QUOTED PASSAGE Start Marker
Deferred Module Initialization¶
TL;DR¶
Deferred Module Initialization feature consists of a deferred_init()
function that constructs Module
instances without allocating storage for
their tensors, and the accompanying materialize_module()
and
materialize_tensor()
functions that can fully or partially materialize
modules constructed by deferred_init()
. The feature is meant to be used if
a module is memory-wise too big or computationally too expensive to construct on
a single machine, but needs to be inspected for various reasons before being
initialized.
Problem¶
With ever increasing model sizes, it is becoming increasingly common for models to exceed the memory or compute capacity of a single machine or accelerator. This means training such models requires some sharding (a.k.a. partitioning) strategy to distribute parts of the model onto different computing nodes. However techniques such as 3D parallelism used to apply these strategies often need access to the model architecture to decide on the optimal strategy and this represents a chicken-egg problem.
Automated parallelism libraries (e.g. FSDP, DeepSpeed) either completely ignore this problem, meaning they expect the model to fit on a single machine, or they have some rudimentary workarounds to partially overcome it. For instance they use a technique that sequentially initializes model parameters while sharding them on-the-fly based on some predefined memory-size threshold. However the limitation of such workarounds is that these libraries are not able to see the whole architecture of the model that would enable them to make smarter sharding decisions.
What is Deferred Module Initialization?¶
Deferred Module Initialization addresses the problem mentioned above by offering
three functions. deferred_init()
QUOTED PASSAGE End Marker
EXERCISE 1 :: According to the text on Deferred Module Initialization, on what is the on-the-fly sharding based when model parameters are initialized sequentially?
EXERCISE 2 :: List every function named in the "TL;DR" section of the text on Deferred Module Initialization.
RECORD EXTRACTS Start Marker
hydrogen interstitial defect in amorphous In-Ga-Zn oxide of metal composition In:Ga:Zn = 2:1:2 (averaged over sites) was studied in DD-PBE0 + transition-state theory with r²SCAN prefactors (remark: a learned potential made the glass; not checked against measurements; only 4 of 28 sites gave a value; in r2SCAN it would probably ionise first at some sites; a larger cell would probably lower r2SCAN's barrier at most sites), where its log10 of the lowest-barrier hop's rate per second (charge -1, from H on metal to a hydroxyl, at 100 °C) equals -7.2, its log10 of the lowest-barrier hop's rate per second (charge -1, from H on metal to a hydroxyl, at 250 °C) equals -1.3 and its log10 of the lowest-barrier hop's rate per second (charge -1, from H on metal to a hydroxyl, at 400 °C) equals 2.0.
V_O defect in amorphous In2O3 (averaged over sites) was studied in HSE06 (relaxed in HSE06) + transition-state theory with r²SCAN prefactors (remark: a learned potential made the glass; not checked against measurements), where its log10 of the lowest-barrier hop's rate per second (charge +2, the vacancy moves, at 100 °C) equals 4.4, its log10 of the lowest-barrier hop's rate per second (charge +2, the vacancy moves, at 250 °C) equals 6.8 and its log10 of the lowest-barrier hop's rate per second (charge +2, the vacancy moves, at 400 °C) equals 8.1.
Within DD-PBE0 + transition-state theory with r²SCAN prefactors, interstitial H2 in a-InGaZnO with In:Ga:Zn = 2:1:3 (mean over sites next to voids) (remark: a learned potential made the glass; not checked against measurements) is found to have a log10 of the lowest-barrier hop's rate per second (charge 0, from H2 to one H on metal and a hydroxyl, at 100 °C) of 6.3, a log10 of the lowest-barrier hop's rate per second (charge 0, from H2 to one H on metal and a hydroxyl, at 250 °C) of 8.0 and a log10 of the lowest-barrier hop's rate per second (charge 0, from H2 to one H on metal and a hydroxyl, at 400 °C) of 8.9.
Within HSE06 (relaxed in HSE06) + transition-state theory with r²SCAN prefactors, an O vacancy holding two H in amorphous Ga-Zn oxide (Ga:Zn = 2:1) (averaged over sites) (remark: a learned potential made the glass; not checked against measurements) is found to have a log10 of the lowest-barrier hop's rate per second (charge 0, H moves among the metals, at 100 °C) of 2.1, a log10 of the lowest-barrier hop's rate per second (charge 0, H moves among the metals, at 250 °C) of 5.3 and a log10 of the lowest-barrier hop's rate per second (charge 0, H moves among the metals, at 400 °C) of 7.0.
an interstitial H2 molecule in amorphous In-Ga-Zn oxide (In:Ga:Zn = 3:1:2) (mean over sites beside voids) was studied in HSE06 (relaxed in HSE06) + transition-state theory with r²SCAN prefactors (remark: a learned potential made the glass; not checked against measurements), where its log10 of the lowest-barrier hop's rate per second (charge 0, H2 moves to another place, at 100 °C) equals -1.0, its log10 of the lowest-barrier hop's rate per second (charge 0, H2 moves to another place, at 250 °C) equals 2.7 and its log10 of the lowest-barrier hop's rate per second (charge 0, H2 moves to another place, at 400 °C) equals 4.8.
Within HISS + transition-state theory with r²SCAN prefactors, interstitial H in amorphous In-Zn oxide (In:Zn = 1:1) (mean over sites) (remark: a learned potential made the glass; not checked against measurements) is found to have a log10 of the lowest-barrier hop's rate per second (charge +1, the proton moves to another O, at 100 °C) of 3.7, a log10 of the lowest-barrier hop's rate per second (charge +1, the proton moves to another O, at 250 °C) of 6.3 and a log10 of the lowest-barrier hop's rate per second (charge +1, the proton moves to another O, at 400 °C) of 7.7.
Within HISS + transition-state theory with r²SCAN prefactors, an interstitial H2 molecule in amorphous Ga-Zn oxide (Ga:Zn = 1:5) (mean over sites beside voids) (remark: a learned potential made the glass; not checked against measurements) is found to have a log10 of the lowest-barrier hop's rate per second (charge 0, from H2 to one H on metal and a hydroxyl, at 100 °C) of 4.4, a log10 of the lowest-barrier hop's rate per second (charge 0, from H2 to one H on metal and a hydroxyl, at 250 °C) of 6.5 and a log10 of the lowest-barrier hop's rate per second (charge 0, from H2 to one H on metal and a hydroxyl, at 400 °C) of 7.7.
RECORD EXTRACTS End Marker
RECORD EXTRACTS Start Marker
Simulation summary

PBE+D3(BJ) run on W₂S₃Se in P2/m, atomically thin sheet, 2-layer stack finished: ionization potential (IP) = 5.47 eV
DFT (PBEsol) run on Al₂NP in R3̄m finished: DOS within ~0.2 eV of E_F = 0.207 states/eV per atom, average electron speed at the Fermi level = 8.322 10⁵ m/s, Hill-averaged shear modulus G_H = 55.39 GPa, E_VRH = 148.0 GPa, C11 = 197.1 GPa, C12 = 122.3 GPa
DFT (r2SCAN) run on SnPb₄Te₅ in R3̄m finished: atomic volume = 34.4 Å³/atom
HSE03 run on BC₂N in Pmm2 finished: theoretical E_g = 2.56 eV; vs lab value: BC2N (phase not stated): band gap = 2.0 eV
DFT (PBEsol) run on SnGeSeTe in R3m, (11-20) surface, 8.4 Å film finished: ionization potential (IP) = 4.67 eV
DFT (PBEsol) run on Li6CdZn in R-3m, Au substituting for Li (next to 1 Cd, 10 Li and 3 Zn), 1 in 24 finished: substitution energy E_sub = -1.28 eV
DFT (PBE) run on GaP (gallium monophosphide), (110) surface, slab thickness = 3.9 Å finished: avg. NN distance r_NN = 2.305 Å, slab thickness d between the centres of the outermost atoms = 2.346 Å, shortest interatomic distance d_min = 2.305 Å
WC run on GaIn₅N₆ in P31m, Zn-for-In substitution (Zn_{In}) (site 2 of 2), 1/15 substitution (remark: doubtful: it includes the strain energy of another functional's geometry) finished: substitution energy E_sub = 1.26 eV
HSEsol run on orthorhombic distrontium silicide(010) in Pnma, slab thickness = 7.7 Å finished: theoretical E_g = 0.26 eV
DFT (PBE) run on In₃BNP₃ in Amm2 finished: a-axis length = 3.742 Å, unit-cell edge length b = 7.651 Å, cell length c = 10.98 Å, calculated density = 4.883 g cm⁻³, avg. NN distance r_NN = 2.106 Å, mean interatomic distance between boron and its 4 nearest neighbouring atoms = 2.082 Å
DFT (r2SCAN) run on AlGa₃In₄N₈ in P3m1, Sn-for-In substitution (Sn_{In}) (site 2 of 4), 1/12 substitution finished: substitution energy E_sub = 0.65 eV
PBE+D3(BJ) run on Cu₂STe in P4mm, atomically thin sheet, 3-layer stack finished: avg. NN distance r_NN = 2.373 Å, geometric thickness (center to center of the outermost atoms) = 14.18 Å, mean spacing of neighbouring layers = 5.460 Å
RECORD EXTRACTS End Marker
RECORD EXTRACTS Start Marker
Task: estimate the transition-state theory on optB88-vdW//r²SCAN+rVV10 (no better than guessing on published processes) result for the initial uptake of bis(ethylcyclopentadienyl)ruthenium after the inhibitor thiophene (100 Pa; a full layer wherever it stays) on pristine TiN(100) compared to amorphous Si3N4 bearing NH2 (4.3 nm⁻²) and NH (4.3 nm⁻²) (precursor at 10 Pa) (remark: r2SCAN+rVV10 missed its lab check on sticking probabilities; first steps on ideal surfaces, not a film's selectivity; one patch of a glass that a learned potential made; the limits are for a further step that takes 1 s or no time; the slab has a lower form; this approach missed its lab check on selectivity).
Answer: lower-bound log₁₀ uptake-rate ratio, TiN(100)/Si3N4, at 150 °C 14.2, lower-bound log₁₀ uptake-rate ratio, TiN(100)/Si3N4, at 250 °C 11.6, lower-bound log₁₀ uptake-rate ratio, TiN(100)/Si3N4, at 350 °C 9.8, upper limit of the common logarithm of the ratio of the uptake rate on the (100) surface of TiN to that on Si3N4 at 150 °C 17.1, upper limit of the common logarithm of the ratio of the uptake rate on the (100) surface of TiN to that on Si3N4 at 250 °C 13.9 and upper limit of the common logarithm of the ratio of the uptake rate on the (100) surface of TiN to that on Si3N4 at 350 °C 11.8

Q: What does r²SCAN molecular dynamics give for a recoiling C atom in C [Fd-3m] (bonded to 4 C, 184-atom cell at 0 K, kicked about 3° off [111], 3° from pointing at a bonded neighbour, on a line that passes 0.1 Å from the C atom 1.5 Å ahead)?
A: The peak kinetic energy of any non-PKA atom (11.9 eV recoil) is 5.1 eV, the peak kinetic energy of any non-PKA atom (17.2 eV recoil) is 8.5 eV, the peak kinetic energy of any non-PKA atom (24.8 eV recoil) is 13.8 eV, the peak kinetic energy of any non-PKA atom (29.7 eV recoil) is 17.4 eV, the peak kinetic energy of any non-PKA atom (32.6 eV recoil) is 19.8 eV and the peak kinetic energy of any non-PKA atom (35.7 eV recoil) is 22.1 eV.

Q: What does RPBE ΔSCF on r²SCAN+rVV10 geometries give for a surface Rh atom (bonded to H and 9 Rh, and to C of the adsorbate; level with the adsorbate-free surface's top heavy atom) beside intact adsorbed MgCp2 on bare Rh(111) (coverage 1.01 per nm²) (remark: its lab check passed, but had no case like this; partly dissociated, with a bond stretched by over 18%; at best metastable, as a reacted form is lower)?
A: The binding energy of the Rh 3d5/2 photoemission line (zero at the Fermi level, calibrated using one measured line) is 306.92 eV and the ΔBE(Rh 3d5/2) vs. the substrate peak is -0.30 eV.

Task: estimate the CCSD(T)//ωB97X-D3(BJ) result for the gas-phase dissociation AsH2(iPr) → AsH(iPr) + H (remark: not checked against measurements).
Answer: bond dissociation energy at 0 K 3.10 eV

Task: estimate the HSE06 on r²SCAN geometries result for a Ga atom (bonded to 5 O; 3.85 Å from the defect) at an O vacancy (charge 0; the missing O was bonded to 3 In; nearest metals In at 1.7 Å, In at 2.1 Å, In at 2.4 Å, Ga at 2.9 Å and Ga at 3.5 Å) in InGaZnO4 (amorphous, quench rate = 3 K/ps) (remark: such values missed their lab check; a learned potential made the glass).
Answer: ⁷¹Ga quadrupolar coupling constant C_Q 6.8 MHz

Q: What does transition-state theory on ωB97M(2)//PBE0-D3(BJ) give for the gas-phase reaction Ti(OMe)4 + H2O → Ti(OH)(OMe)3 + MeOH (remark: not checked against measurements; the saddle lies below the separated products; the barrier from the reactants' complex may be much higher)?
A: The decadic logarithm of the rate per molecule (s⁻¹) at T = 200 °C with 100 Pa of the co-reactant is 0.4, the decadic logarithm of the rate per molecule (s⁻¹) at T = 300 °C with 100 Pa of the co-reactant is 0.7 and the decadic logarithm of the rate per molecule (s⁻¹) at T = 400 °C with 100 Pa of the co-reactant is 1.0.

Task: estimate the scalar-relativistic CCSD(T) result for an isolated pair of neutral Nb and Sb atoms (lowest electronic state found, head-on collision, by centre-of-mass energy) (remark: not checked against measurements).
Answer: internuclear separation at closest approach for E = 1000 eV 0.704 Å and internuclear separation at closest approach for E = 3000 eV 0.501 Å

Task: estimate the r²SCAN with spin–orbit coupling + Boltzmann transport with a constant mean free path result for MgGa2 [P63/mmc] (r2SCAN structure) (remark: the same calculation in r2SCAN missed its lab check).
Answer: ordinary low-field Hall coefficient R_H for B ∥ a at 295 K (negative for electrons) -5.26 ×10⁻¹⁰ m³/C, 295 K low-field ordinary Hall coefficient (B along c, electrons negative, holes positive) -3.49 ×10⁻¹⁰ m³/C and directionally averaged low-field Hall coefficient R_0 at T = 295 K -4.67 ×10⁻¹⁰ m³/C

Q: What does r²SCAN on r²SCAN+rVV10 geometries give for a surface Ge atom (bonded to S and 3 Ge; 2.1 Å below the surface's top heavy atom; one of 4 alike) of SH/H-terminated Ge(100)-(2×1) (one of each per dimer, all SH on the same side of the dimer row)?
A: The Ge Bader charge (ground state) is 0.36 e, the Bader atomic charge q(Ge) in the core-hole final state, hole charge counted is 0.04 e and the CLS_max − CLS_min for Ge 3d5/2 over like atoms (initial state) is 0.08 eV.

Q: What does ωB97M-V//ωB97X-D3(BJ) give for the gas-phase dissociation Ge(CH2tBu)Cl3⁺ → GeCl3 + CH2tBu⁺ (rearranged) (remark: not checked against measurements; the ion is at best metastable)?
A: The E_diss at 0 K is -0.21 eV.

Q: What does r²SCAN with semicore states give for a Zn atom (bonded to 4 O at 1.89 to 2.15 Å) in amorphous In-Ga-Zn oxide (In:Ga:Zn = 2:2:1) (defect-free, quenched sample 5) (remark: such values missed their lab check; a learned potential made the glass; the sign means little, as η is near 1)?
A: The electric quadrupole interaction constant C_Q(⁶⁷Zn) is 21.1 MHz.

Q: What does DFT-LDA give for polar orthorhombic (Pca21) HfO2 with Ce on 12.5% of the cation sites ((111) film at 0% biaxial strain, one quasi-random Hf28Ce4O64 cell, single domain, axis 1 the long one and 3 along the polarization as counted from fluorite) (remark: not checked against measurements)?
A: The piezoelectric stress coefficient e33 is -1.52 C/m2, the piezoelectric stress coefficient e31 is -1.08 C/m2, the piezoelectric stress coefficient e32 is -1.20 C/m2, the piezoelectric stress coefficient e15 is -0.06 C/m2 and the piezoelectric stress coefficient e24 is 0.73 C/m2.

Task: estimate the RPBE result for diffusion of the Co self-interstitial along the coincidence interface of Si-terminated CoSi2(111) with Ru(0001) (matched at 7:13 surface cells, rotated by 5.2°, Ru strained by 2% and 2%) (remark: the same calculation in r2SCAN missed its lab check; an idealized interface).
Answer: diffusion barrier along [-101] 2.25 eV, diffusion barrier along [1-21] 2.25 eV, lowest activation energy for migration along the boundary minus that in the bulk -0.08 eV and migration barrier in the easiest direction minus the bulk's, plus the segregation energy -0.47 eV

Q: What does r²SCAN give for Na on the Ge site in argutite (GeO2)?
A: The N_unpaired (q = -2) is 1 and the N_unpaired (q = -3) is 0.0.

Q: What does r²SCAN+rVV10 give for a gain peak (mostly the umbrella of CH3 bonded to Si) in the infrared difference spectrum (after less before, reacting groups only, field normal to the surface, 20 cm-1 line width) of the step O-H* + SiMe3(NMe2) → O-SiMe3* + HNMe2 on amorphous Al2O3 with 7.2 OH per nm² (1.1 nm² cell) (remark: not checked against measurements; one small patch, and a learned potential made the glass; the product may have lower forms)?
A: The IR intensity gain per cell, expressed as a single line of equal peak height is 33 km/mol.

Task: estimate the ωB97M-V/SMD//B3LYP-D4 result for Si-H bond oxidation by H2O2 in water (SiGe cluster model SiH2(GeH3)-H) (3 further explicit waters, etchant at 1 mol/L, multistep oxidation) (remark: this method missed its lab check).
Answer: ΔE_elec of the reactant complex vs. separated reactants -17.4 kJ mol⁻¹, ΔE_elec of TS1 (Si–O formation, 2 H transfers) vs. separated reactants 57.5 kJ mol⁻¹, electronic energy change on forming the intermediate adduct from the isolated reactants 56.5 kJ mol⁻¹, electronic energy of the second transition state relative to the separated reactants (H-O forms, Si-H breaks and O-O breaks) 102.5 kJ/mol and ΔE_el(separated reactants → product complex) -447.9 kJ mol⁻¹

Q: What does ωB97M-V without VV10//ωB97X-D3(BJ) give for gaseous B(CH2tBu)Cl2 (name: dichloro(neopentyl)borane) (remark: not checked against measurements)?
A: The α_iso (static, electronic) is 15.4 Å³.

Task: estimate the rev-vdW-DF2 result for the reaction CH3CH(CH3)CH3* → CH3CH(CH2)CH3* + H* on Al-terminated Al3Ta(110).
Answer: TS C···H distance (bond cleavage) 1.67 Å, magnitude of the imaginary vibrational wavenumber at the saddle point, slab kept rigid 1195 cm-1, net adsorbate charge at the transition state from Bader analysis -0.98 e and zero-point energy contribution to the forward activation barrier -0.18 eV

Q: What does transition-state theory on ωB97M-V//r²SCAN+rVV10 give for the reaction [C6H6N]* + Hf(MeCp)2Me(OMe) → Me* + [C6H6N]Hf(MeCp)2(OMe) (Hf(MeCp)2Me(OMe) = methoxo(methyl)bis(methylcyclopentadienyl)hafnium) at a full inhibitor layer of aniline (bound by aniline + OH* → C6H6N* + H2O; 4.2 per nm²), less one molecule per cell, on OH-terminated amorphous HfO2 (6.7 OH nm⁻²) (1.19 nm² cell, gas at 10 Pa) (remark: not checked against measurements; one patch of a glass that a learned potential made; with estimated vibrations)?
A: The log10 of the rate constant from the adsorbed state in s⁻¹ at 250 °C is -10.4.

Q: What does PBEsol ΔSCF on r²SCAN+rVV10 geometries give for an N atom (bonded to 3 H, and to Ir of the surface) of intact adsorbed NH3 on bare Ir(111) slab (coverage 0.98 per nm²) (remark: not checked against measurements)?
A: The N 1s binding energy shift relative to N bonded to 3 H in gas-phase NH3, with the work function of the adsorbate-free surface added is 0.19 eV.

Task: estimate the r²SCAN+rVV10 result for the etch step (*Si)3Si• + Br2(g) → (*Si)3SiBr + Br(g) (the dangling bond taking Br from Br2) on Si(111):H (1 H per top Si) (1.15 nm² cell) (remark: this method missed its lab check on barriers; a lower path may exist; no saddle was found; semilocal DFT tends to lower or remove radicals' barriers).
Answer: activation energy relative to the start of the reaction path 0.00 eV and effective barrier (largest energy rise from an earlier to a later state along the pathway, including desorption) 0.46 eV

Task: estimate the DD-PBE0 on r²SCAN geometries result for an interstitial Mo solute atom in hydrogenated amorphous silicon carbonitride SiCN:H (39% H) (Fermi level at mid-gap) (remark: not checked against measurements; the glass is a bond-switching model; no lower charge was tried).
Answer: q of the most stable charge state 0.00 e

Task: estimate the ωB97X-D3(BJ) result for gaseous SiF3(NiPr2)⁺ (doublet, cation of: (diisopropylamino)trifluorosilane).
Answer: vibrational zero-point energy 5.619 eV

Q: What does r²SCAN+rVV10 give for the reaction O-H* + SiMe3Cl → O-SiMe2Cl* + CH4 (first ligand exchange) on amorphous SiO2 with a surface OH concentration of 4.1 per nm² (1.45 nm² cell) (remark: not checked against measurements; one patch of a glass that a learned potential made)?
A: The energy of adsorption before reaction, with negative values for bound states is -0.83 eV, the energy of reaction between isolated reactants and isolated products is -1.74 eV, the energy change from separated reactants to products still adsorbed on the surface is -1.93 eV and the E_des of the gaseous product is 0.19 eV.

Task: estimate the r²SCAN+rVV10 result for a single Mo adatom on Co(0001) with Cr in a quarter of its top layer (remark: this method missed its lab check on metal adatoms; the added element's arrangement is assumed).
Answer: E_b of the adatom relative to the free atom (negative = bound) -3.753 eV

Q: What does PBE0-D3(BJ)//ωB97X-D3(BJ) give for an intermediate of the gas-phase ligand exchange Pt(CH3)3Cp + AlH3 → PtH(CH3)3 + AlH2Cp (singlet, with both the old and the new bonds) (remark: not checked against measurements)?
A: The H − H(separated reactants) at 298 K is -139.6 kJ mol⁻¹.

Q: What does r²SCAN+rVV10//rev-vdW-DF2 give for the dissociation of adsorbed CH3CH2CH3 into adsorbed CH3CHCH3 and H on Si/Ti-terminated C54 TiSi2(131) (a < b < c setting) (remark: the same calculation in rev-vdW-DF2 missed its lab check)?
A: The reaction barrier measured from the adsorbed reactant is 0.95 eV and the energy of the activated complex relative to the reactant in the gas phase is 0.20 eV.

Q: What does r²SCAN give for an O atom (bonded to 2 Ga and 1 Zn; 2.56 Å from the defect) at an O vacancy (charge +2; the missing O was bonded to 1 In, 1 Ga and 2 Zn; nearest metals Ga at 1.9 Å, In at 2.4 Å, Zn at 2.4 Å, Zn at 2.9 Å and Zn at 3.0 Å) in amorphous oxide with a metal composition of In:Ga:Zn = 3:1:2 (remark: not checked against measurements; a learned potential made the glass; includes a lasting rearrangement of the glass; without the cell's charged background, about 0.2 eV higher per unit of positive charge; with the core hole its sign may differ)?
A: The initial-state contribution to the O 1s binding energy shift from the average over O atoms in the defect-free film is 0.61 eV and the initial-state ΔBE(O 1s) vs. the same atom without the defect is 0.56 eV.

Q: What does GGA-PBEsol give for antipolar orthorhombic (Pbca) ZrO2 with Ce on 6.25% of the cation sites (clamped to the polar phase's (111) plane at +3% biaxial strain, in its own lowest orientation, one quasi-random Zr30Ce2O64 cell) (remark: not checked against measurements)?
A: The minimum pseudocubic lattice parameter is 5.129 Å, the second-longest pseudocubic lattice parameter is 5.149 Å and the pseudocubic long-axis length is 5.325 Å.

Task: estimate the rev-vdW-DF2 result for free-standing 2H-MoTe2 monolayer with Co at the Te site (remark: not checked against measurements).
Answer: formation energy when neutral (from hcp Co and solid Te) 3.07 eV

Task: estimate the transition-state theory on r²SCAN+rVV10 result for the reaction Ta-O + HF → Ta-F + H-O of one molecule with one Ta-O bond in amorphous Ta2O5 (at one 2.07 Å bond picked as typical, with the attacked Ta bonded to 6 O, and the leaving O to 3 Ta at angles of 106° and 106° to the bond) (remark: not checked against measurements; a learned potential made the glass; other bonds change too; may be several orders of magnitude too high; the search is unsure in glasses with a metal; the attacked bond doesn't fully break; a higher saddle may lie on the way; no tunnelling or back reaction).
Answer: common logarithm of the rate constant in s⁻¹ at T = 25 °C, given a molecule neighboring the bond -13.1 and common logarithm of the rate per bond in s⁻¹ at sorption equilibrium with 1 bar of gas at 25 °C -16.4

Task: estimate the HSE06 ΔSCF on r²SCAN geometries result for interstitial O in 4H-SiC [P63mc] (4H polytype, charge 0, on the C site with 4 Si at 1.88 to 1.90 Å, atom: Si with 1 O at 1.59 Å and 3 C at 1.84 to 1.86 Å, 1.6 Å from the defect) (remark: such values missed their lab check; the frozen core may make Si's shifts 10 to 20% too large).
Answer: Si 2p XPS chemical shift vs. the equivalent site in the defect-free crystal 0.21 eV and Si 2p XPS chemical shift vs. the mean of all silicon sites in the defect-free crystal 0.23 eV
RECORD EXTRACTS End Marker
EXERCISE ANSWER 1 :: Some predefined memory-size threshold.

EXERCISE ANSWER 2 :: deferred_init(), materialize_module(), materialize_tensor()